**What is expected:** Only those lines in the data below from the line containing "According to HSE12, In<sub>2</sub>Pd<sub>3</sub>" through the line containing "At the HISS", both included, should be restated word for word.

**Given entries:**
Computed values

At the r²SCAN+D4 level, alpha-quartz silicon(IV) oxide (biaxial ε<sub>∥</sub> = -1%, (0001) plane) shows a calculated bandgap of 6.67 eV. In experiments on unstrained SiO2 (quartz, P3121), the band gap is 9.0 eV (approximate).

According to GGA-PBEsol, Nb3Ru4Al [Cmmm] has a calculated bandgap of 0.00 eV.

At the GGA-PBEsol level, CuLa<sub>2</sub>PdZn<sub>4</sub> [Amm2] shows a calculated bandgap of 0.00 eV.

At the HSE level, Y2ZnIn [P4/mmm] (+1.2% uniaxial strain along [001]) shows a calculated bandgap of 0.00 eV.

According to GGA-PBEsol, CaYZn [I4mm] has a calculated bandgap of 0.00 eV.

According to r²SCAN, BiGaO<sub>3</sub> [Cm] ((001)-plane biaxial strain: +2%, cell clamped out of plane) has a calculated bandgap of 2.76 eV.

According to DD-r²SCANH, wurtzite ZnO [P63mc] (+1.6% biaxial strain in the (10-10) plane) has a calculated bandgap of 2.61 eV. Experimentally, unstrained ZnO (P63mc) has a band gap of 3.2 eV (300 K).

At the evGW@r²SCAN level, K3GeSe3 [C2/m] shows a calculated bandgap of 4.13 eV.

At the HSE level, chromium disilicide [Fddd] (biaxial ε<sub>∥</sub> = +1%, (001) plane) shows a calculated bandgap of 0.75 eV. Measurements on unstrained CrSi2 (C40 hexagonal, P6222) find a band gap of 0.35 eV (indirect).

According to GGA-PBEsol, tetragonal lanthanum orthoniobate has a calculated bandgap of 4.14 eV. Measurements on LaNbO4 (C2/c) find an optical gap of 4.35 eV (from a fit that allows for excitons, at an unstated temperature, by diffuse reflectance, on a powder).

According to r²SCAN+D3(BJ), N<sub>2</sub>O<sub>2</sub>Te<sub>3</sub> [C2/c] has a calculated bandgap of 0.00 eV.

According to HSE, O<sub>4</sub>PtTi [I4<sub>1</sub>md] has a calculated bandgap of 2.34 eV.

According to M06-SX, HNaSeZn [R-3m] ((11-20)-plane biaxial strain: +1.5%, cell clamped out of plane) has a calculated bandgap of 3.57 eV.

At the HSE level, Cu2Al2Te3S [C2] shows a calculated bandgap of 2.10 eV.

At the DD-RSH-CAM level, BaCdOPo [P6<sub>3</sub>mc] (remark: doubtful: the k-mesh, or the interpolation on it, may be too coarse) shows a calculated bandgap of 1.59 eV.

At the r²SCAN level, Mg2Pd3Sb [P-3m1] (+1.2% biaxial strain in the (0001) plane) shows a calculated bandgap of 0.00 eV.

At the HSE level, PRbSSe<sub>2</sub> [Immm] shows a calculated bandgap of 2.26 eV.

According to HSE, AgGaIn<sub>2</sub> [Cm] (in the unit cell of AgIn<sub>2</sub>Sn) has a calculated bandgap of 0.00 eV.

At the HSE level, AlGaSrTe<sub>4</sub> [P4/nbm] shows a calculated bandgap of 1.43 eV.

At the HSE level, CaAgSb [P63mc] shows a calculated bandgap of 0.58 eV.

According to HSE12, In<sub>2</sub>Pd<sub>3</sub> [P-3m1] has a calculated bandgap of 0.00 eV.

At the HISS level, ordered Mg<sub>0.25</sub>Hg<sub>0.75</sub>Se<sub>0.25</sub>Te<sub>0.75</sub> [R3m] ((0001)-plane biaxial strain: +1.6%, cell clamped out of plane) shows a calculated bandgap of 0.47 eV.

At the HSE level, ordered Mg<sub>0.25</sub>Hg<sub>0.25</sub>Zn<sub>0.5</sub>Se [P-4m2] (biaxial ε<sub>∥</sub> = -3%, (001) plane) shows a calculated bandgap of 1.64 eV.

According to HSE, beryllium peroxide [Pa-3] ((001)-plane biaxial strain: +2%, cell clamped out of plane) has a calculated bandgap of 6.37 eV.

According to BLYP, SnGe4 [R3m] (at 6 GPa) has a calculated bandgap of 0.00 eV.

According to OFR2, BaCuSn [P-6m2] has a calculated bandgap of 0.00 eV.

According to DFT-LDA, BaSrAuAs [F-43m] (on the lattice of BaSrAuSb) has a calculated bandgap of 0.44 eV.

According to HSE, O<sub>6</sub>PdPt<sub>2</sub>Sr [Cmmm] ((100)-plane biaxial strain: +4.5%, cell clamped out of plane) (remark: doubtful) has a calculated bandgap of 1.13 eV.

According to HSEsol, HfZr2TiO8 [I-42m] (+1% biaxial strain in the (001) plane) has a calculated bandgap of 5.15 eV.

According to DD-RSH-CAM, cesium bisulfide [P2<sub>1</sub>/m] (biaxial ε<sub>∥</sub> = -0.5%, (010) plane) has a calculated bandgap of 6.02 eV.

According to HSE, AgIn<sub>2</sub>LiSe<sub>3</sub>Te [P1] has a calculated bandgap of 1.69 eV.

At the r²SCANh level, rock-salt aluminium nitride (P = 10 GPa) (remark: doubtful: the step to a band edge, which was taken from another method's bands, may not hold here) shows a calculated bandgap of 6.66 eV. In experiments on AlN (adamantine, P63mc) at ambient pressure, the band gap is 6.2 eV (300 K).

**Solved exercise:**
According to HSE12, In<sub>2</sub>Pd<sub>3</sub> [P-3m1] has a calculated bandgap of 0.00 eV.

At the HISS level, ordered Mg<sub>0.25</sub>Hg<sub>0.75</sub>Se<sub>0.25</sub>Te<sub>0.75</sub> [R3m] ((0001)-plane biaxial strain: +1.6%, cell clamped out of plane) shows a calculated bandgap of 0.47 eV.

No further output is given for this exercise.